A brief explanation of the paper is below.
This paper is essentially a trimmed version of my master’s thesis. After working with Xapian, we found too many limitations with this approach (not enough time to apply the amount of modifications required) and decided to go back to working with Elasticsearch.
The main insight of the paper (and my thesis) is about understanding the application’s behavior for every type of request. While our original min-max approach didn’t work, we found that running most requests at a intermediate state and promoting only the ‘heavy’ queries to the maximum frequency is the optimal way to save energy. When the requests are out of the so called ‘hot function’, they will go to the lowest energy state available.
The main question is: how do we determine if a query is considered ‘heavy’ enough to be promoted to the highest frequency? As we aren’t doing any lexical evaluation of the queries (since we already know that service time is proportional to query length), we resorted to a threshold: if the query stays at the hot function for a time longer the threshold, we promote it.
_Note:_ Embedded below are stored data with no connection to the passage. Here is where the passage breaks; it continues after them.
At the PBE+U level, Mn2CsF6 (Imma) shows a highest magnetic moment on any atom of 4.15 Bohr magnetons, a μ_0M_s of 0.66 T and an energy by which FM order is favored over the best competing order of 6 meV per magnetic atom.
When MnO2 (rutile, P42/mnm) is measured, the ordered moment is 2.34 μB (for Mn, neutron scattering). According to PBE, ramsdellite MnO2 has a highest magnetic moment on any atom of 2.29 Bohr magnetons, a μ_0M_s of 0.00 T and an energy by which FM order is favored over the best competing order of -90.1 meV per magnetic atom.
As measured, MnRh2Ge (Fm-3m) has a saturation moment per atom of 1.07 μB (L21, spontaneous magnetisation at 4.2 or 5 K). According to r2SCAN+rVV10, Heusler MnRh2Ge (Fm-3m) has a highest magnetic moment on any atom of 3.85 Bohr magnetons, a μ_0M_s of 1.07 T, a magnitude of the spin polarisation of the Fermi-level density of states of 83 % and an energy by which FM order is favored over the best competing order of 47 meV per magnetic atom.
At the r2SCAN+U level, Mn3Sr2O8 (C2/m) (remark: the magnetic order is undecided) shows a highest magnetic moment on any atom of 2.66 Bohr magnetons, a μ_0M_s of 0.64 T and an energy by which FM order is favored over the best competing order of 0.0 meV per magnetic atom.
At the r2SCAN+U level, VMgICl3 (P3m1) shows a highest magnetic moment on any atom of 2.52 Bohr magnetons, a μ_0M_s of 0.00 T and an energy by which FM order is favored over the best competing order of -26 meV per magnetic atom.
According to r2SCAN, AlMn5Ge2B (Cmcm) has a highest magnetic moment on any atom of 2.88 Bohr magnetons, a μ_0M_s of 1.41 T, a magnitude of the spin polarisation of the Fermi-level density of states of 52 % and an energy by which FM order is favored over the best competing order of 17 meV per magnetic atom.
At the r2SCAN level, IrRhGdSi2 (P4/nmm) shows a highest magnetic moment on any atom of 7.13 Bohr magnetons, a μ_0M_s of 0.00 T, a magnitude of the spin polarisation of the Fermi-level density of states of 0.0 % and an energy by which FM order is favored over the best competing order of -31 meV per magnetic atom.
According to r2SCAN, UScO4 (P2_1/c) has a highest magnetic moment on any atom of 0.88 Bohr magnetons, a μ_0M_s of 0.00 T and an energy by which FM order is favored over the best competing order of -1 meV per magnetic atom.
According to r2SCAN+U, FeTlO2 (Ima2) has a highest magnetic moment on any atom of 3.69 Bohr magnetons, a μ_0M_s of 0.00 T and an energy by which FM order is favored over the best competing order of -304 meV per magnetic atom.
According to r2SCAN, PdFe6LiN2 (Cm) has a highest magnetic moment on any atom of 3.07 Bohr magnetons, a μ_0M_s of 1.77 T, a magnitude of the spin polarisation of the Fermi-level density of states of 69 % and an energy by which FM order is favored over the best competing order of 29.6 meV per magnetic atom.
At the r2SCAN level, CoMnF6 (R-3) shows a highest magnetic moment on any atom of 2.69 Bohr magnetons, a μ_0M_s of 0.00 T and an energy by which FM order is favored over the best competing order of -21 meV per magnetic atom.
At the r2SCAN+U level, MnMgNa2O4 (P2/m) shows a highest magnetic moment on any atom of 2.68 Bohr magnetons, a μ_0M_s of 0.00 T and an energy by which FM order is favored over the best competing order of -2 meV per magnetic atom.
At the r2SCAN+U level, Mn2Cd3O5 (C2/m) shows a highest magnetic moment on any atom of 4.25 Bohr magnetons, a μ_0M_s of 0.00 T and an energy by which FM order is favored over the best competing order of -19 meV per magnetic atom.
At the r2SCAN level, VBa3O5 (I4/mcm) (remark: the magnetic order is undecided) shows a highest magnetic moment on any atom of 0.70 Bohr magnetons, a μ_0M_s of 0.00 T and an energy by which FM order is favored over the best competing order of 0.0 meV per magnetic atom.
According to HSE06, K2CoO3 (Cmcm) has a highest magnetic moment on any atom of 2.09 Bohr magnetons, a μ_0M_s of 0.00 T and an energy by which FM order is favored over the best competing order of -31 meV per magnetic atom.
At the HSE06 level, Cs2Mn3S4 (Ibam) shows a highest magnetic moment on any atom of 4.30 Bohr magnetons, a μ_0M_s of 0.00 T and an energy by which FM order is favored over the best competing order of -181 meV per magnetic atom.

Simulation summary

Q: What does DFT-LDA give for L12 Zn3Nb [Pm-3m, cubic]?
A: The average DOS within approximately ±0.2 eV of the Fermi level is 0.332 states/eV per atom, the ⟨vF⟩ is 5.645 10⁵ m/s, the G_VRH is 85.45 GPa, the polycrystalline Young's modulus (Hill) is 215.8 GPa, the stiffness matrix element C11 is 235.1 GPa and the stiffness matrix element C12 is 109.8 GPa.

Q: What does CHGNet 0.3.0+D3(BJ) (machine-learned potential) give for WRb3O3F3 [R3, rhombohedral]?
A: The atomic volume is 19.3 Å^3/atom.

Q: What does MACE-MPA-0 (machine-learned potential) give for Sr2N2Cl [C2/c, monoclinic] (biaxially strained by -3% in the (001) plane, cell otherwise fixed)?
A: The strain energy per atom is 13.72 meV per atom and the direction-averaged in-plane stress σip (positive for tension) is -3.942 GPa.

Q: What does r²SCAN+rVV10 give for SnTe [Pnma] (at 4 GPa)?
A: The average DOS within approximately ±0.2 eV of the Fermi level is 0.049 states/eV per atom.

Task: estimate the HSE06 hybrid DFT result for Fr2AsOCl4F [I4mm, tetragonal] (-2.4% [001] uniaxial strain, lateral dimensions fixed).
Answer: computed min. direct gap 3.549 eV

Task: estimate the HSE06 hybrid DFT result for InPd3 [Pm-3m, cubic] (-1.6% strain applied along the [110] axis) (remark: without LO-TO splitting).
Answer: highest phonon wavenumber at q = 0 (without LO–TO splitting) 199 1/cm

Q: What does HSE06 hybrid DFT give for LaPtGe2Al [I4mm, tetragonal] (lattice fixed to that of LaPtGe2Si) (remark: without LO-TO splitting)?
A: The highest phonon wavenumber at q = 0 (without LO–TO splitting) is 367 1/cm.

Q: What does DFT-LDA give for BiIn2SbTe4 [P2/m, monoclinic]?
A: The computed Eg is 0.00 eV.

Q: What does r2SCAN meta-GGA give for Ru2YbSi2 [I4/mmm, tetragonal]?
A: The ρ is 8.666 g/cm^3, the mean distance to the closest neighbouring atom is 2.522 Å, the a is 4.163 Å, the c-axis lattice parameter is 9.537 Å and the ⟨d⟩ from the Ru site to its 4 NNs is 2.361 Å.

Task: estimate the HSE06 hybrid DFT result for sodium hexachlorostannate (Na2SnCl6) [P-31m, trigonal].
Answer: ω_max(Γ) of the simulation cell 305.6 1/cm

Q: What does r²SCAN+D3(BJ)-ATM give for TlK2PO4 [Imm2, orthorhombic]?
A: The ε(0) is 16.6.

Task: estimate the PET-OMAD-S (machine-learned potential) result for In4P2AsSb [P-42m, tetragonal].
Answer: atomic volume 28.2 Å^3/atom

Q: What does r2SCAN meta-GGA give for ordered InP0.8Sb0.2 [I-4, tetragonal]?
A: The atomic volume is 27.4 Å^3/atom.

Task: estimate the DFT (PBEsol) result for PbB2HfSe6 [R-3, rhombohedral].
Answer: lowest zone-centre optic mode frequency (negative when imaginary) 22.41 1/cm

Q: What does r²SCAN+D4 give for AlIn4PAs4 [Imm2, orthorhombic] (+3% [100] uniaxial strain, lateral dimensions fixed)?
A: The computed Eg is 0.47 eV.

Q: What does vdW-DF give for SnMg3S4 [P4/mmm, tetragonal]?
A: The atomic volume is 21.2 Å^3/atom.

Q: What does r2SCAN meta-GGA give for CrVO4-type indium vanadate ((100) biaxial strain, ε = +1.5%)?
A: The computed Eg is 3.61 eV.

Task: estimate the HSE06 hybrid DFT result for vacancy-ordered double perovskite Cs2SnBr6 [Fm-3m].
Answer: atomic volume 38.4 Å^3/atom

Task: estimate the r2SCAN meta-GGA result for Ge3Si [R3m] (+1% biaxial strain in the (0001) plane).
Answer: strain energy per atom 2.386 meV per atom and direction-averaged in-plane stress σip (positive for tension) 1.869 GPa

Task: estimate the HSE06 hybrid DFT result for ordered Mg0.25Cd0.75O [P-43m, cubic] (-0.75% strain applied along the [110] axis).
Answer: lowest zone-centre optic mode frequency (negative when imaginary) 86.03 1/cm

Task: estimate the HSE06 hybrid DFT result for CsKGa2Pb2 [P4mm] (remark: doubtful: it relaxed to a cell whose proportions differ from the given one's by over 8%).
Answer: computed Eg 0.00 eV

Q: What does PBEsol+D3(BJ) give for K4H2O2BrCl [Pm, monoclinic] (remark: doubtful)?
A: The hole effective mass (harmonic mean over directions) is 2.542 m0.

Q: What does DFT (PBEsol) give for TaNbW2 [Fm-3m]?
A: The lowest zone-centre optic mode frequency (negative when imaginary) is 164.2 1/cm, the λ is 0.292 and the average distance an electron travels between collisions at 300 K is 15.79 nm.

Task: estimate the DFT (PBEsol) result for Ca2SrSSe2 [Immm, orthorhombic] (biaxially strained by -3.6% in the (001) plane, cell otherwise fixed) (remark: without LO-TO splitting).
Answer: highest phonon wavenumber at q = 0 (without LO–TO splitting) 273 1/cm

Task: estimate the HSE06 hybrid DFT result for MgYAlSn2 [P3m1].
Answer: atomic volume 26.1 Å^3/atom

Q: What does DFT (PBEsol) give for monoclinic nickel diphosphide?
A: The bulk modulus K is 121 GPa.

Q: What does HSEsol+SOC give for RuIr3 [Imm2, orthorhombic]?
A: The average DOS within approximately ±0.4 eV of the Fermi level is 0.825 states/eV per atom and the ΔE_mix vs. P63/mmc Ru and P63/mmc Ir is -59.13 meV per atom.

Q: What does MS0 give for BiPtDy [F-43m, cubic]?
A: The average DOS within approximately ±0.4 eV of the Fermi level is 1.511 states/eV per atom, the spin polarization near the Fermi level is -87.71 % and the largest on-site spin moment is 4.655 μ_B.

Q: What does r2SCAN meta-GGA give for Na3Br2Cl [Cmcm]?
A: The ε(0) is 6.1.

Task: estimate the DFT (PBEsol) result for Ga2Zr [Cmcm, orthorhombic].
Answer: computed Eg 0.00 eV

Task: estimate the DFT-LDA result for Sn2Cu2Ca [C2/m, monoclinic] (remark: without LO-TO splitting).
Answer: highest phonon wavenumber at q = 0 (without LO–TO splitting) 224 1/cm

Task: estimate the PET-OMAD-S (machine-learned potential) result for Be3Cd2Zn2S7 [R3m].
Answer: enthalpy of formation -0.80 eV atom⁻¹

Of course, anyone can see that there is some fragility in this approach. The main one is about how to determine this threshold value, and another one is “what if the requests distribution changes?”. The answer for the formar question is pretty straight-forward: experimentation and find what works. For the second, I’ll discuss later.
There are few downsides to our approach. First, we compromise a part of the service time in exchange for saving energy consumption - while our application met the deadlines, this may not be true for all applications. Second, the entire idea only makes sense if there’s an actual hot function to be profiled within the application - some heavily optimized applications may not be able to use this approach. Finally, this work was only possible because we were using the Java Virtual Machine’s resources to instrument Elasticsearch on-the-fly. Instrumenting binary applications on function-level is probably a lot harder.
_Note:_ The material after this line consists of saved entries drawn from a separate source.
DFT-PBEsol gives Mo<sub>2</sub>Co<sub>2</sub>Ni [I4/mmm] (biaxially strained by +0.75% in the (110) plane) a volume of 12.4 Å^3/atom.
DFT-PBEsol gives TiCoNi<sub>2</sub>Si<sub>8</sub> [Cmmm] a DOS near E<sub>F</sub> (about ±0.4 eV) of 0.377 states/eV per atom.
CHGNet 0.3.0 (machine-learned potential) gives delafossite ScCuO<sub>2</sub> [R-3m] (pressurized to 6 GPa) a volume of 12.4 Å^3/atom. As measured, ScCuO2 (R-3m) at ambient pressure has a volume of 12.75 Å³/atom (diffraction).
DFT-PBEsol gives GeSi<sub>3</sub>O<sub>8</sub> [Pmmm] (-1% axial strain in the [001] direction) a d<sub>max</sub> from Ge to its first coordination shell of 1.871 Å and a mean strain normal to the load axis of 0.100 %.
DFT-PBEsol gives SrMnO<sub>3</sub> [C222<sub>1</sub>] (remark: not the ground state) a magnetization M of 0.60 μB per atom.
DFT-PBEsol gives YSc<sub>2</sub>AlN<sub>4</sub> [I-4m2] a formation energy from the elements of -1.65 eV per atom.
DFT-PBEsol predicts that a sheet of GaSe has a cell length a of 3.753 Å, a mean distance to the closest neighbouring atom of 2.455 Å and a thickness between the outermost atoms of 4.811 Å.
DFT-PBE predicts that Fe<sub>2</sub>Co<sub>2</sub>PtNi<sub>3</sub> [Pmm2] has a d<sub>max</sub> from Pt to its first coordination shell of 2.615 Å.
DFT (LDA) gives LiGaS<sub>2</sub> [P3m1] a min. optical phonon freq. at Γ (imag. as negative) of 75.70 cm^-1.
PET-MAD-S 1.6 (machine-learned potential) predicts that InBSb<sub>2</sub> [R3m] has a G<sub>Hill</sub> of 28.34 GPa, a Hill-averaged Young's modulus of 72.16 GPa, a C<sub>11</sub> of 78.53 GPa, a C<sub>12</sub> of 24.89 GPa, a C<sub>13</sub> of 39.56 GPa and a C<sub>33</sub> of 136.5 GPa.
HSE06@PBE gives a sheet of Bi3SbTe6 (+2.4% uniaxial strain along a shortest lattice vector, other dimensions held) an IP of 5.60 eV.
DFT-PBEsol gives Pb3Sn2S2Se3 [R3m] a volume of 26.4 Å^3/atom.
DFT-PBE gives Zn<sub>2</sub>HfPbO<sub>6</sub> [R3] a formation energy from the elements of -1.79 eV per atom.
DFT-PBEsol gives argutite (GeO<sub>2</sub>) (pressurized to 12 GPa) a cell length a of 4.341 Å, a lattice parameter c of 2.863 Å, a crystal density of 6.440 g/cm^3, a mean distance to the closest neighbouring atom of 1.867 Å, a shortest Ge nearest-neighbour distance of 1.867 Å and a d<sub>max</sub> from Ge to its first coordination shell of 1.871 Å. Measurements on GeO2 (P42/mnm) at ambient pressure find a = 4.396 Å (298 K, X-ray powder diffraction). Measurements on GeO2 (α, tetragonal, P42/mnm) at ambient pressure find a density of 6.239 g/cm³ (293 K).
B3PW91 gives Cd3HgS3Se [Pm] (+1.5% uniaxial strain along [001]) a calculated E<sub>gap</sub> of 1.56 eV.
DFT-PBE gives CoNiSi<sub>4</sub> [P4/mmm] (biaxially strained by +1% in the (001) plane) a DOS near E<sub>F</sub> (about ±0.2 eV) of 0.198 states/eV per atom, a ΔE vs. the undeformed cell of 1.396 meV/atom and a mean in-plane stress σ<sub>∥</sub> (positive = tensile) of 1.941 GPa.
DFT-PBEsol gives Li<sub>2</sub>Sn<sub>2</sub>O<sub>5</sub> [Ccc2] (+1% axial strain in the [010] direction) (remark: doubtful) a m<sub>h</sub>* (harmonic average over directions) of 3.314 m0.
PBE+D3(BJ) predicts that CuAlI<sub>3</sub>Br [Cm] (pressurized to 0.5 GPa) has a (V − V<sub>0</sub>)/V<sub>0</sub> of -2.533 %.
DFT-PBEsol gives TiSiC<sub>2</sub> [P6<sub>3</sub>mc] (biaxially strained by +3% in the (0001) plane) a min. optical phonon freq. at Γ (imag. as negative) of 98.26 cm^-1.
SevenNet-0 (machine-learned potential) gives B1 ScSb (+1% axial strain in the [001] direction) a volume of 26.0 Å^3/atom. Experimentally, unstrained ScSb (Fm-3m) has a volume of 25.05 Å³/atom (diffraction).
DFT (r2SCAN) predicts that Co3Ni3Sn4TeS3 [Cm] (-1.6% uniaxial strain along [010]) has a DOS near E<sub>F</sub> (about ±0.4 eV) of 0.595 states/eV per atom.
DFT-PBE predicts that CuTlC<sub>2</sub>O<sub>6</sub> [R-3] has a DOS near E<sub>F</sub> (about ±0.2 eV) of 0.423 states/eV per atom and a spin polarisation of the electronic states near the Fermi level of -62.04 %.
rev-vdW-DF2 gives Hf<sub>2</sub>ZrSe<sub>4</sub>Te<sub>2</sub> [P3m1] (biaxially strained by -1% in the (0001) plane) a DOS near E<sub>F</sub> (about ±0.2 eV) of 0.228 states/eV per atom, a ΔE vs. the undeformed cell of 2.127 meV/atom and a mean in-plane stress σ<sub>∥</sub> (positive = tensile) of -1.261 GPa.
HSE06@PBE gives Pb2HfSnO6 [Pmm2] (+1.6% uniaxial strain along [100]) a calculated E<sub>gap</sub> of 3.48 eV.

Most of this work was done in an insight, as we tried a lot of things that didn’t work - and as my time limit for the master’s was coming near, I had to publish what I had. Very well, if I had more time, these are the main ways I think that this work could be further improved:
- Mathematical Framework: While this work is empirically proven to work, a theoretical framework would be nice to have. Will this problem work for a ‘four-state’ policy? Or a ‘thousand-state’ one? If you have a great range of frequencies to choose and also a great number of requests types, the framework becomes a lot useful.
- Automatic Profiling: Sometimes, the hot function changes - in Elasticsearch, the indexing function can be hotter than the searching function sometimes. I personally believe that this approach would incur in a lot of overhead, hence the best approach for this idea would be sampling the application every X minutes (or seconds) and act accordingly to the hot function.
- Variable Threshold: If your request pattern changes, the threshold will need to change as well. I believe a good formulation for this idea would be using Reinforcement Learning.
- Multi-architectural Systems: We only use a DVFS/DFS system here, and AMP (GPUs, FPGA) ones should be taken in account as well. As seen in older parts of this series, transferring data can be costly for the service time, hence the filtering of even more heavy queries should be done cautiously.